_WHAT IS REQUIRED_
Would you please set down the lines of the data from the one containing "Mn2 Ni1 Ta3" to the final line, exactly and only those?

** SUPPLIED INFORMATION follows **

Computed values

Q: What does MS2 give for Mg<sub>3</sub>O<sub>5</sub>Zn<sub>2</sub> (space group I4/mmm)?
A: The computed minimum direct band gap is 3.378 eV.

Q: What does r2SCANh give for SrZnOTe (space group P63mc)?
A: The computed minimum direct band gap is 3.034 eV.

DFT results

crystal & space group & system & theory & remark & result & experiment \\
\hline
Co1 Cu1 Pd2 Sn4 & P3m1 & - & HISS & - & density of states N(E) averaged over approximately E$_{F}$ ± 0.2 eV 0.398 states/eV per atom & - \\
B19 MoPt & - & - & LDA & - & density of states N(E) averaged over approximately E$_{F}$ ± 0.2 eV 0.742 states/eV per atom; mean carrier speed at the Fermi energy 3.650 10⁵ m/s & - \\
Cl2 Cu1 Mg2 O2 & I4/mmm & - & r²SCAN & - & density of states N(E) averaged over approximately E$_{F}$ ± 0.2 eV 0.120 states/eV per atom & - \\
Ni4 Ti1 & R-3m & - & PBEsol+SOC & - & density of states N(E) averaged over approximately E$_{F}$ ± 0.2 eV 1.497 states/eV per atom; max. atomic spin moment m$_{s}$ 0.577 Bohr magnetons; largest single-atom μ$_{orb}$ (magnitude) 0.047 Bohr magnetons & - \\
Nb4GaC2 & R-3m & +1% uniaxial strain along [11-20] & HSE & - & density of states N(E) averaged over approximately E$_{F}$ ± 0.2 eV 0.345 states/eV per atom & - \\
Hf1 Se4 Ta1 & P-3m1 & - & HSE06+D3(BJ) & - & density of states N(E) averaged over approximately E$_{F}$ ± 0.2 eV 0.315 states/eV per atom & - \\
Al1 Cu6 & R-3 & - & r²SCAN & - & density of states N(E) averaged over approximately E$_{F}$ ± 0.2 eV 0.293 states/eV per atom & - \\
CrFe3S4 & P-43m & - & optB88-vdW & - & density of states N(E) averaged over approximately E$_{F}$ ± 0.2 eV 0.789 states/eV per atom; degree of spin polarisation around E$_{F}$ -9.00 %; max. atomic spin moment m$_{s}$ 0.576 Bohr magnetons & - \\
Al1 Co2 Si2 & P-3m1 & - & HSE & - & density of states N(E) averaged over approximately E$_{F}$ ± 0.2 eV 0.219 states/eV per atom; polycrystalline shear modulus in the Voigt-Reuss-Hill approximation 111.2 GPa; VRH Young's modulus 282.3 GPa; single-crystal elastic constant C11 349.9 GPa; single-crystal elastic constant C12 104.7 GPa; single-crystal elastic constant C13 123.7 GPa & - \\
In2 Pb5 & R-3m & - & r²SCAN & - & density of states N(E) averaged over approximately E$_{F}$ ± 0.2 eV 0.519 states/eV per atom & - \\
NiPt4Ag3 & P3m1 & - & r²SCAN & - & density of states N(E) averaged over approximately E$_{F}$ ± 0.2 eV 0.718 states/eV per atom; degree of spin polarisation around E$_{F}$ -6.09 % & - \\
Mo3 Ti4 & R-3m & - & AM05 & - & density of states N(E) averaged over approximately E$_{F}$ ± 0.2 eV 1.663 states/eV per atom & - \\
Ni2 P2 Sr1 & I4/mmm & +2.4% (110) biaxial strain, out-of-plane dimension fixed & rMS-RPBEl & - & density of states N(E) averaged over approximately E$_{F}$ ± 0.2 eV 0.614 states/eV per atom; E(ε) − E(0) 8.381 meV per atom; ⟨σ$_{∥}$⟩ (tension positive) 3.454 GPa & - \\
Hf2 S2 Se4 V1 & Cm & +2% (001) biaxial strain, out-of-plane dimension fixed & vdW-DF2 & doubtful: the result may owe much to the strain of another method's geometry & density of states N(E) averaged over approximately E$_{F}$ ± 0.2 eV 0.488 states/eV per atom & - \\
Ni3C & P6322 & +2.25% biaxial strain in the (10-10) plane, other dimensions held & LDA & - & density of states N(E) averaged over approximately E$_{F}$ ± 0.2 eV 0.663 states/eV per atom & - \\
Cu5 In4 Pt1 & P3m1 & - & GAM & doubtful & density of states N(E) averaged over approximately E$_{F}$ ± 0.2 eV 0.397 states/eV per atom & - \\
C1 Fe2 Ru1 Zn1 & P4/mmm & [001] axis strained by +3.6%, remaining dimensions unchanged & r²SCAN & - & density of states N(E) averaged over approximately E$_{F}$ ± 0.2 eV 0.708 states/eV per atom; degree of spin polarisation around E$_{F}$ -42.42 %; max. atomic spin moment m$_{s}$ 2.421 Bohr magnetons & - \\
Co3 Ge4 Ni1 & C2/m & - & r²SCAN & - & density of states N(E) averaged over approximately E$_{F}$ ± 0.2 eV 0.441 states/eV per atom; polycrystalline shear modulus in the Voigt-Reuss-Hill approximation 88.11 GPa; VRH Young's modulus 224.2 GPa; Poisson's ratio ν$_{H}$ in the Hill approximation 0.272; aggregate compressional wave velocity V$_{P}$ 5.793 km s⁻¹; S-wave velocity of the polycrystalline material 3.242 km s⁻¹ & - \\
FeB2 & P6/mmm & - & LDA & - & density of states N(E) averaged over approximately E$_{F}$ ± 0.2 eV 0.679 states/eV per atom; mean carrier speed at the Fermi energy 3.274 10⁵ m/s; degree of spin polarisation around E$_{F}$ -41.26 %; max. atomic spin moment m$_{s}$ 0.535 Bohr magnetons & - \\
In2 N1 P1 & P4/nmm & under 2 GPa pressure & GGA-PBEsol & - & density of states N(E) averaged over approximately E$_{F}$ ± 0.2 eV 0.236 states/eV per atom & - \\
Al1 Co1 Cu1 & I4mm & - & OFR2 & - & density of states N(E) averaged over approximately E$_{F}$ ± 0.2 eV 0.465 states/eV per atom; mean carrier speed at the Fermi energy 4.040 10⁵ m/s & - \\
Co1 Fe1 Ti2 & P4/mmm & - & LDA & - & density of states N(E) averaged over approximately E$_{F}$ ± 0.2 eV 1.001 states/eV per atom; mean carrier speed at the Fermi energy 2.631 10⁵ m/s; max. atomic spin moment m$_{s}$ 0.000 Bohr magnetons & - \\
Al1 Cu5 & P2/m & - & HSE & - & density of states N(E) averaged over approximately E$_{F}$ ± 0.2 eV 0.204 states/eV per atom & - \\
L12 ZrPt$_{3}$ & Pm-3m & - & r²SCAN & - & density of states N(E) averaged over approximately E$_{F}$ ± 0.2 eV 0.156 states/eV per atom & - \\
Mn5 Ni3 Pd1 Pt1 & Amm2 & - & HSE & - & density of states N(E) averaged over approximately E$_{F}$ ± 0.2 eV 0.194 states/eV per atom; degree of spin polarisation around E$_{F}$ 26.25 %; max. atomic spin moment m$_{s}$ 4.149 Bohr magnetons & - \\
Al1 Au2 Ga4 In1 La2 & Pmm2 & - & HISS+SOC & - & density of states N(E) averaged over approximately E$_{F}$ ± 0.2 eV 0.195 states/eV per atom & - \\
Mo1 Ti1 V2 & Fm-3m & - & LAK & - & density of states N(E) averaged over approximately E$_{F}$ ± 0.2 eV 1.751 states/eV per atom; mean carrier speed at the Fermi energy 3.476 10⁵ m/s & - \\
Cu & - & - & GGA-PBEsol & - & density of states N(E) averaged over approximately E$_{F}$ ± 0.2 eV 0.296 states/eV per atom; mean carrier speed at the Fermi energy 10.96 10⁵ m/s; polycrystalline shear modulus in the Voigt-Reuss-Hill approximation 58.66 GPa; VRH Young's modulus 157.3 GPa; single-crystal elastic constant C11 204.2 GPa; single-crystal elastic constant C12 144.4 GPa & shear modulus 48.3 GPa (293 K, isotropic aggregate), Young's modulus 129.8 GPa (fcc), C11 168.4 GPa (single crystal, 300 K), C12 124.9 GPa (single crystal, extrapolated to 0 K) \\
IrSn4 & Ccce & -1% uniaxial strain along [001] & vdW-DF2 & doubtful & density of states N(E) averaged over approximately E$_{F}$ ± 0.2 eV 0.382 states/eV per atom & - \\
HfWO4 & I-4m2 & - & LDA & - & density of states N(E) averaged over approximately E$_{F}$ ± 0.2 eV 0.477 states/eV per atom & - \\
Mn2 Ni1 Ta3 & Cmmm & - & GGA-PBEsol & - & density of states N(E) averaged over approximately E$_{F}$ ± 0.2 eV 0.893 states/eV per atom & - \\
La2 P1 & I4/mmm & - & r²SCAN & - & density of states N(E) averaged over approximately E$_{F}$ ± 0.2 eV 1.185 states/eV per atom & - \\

** End of SUPPLIED INFORMATION **

_RESULT OF THIS EXERCISE_
Mn2 Ni1 Ta3 & Cmmm & - & GGA-PBEsol & - & density of states N(E) averaged over approximately E$_{F}$ ± 0.2 eV 0.893 states/eV per atom & - \\
La2 P1 & I4/mmm & - & r²SCAN & - & density of states N(E) averaged over approximately E$_{F}$ ± 0.2 eV 1.185 states/eV per atom & - \\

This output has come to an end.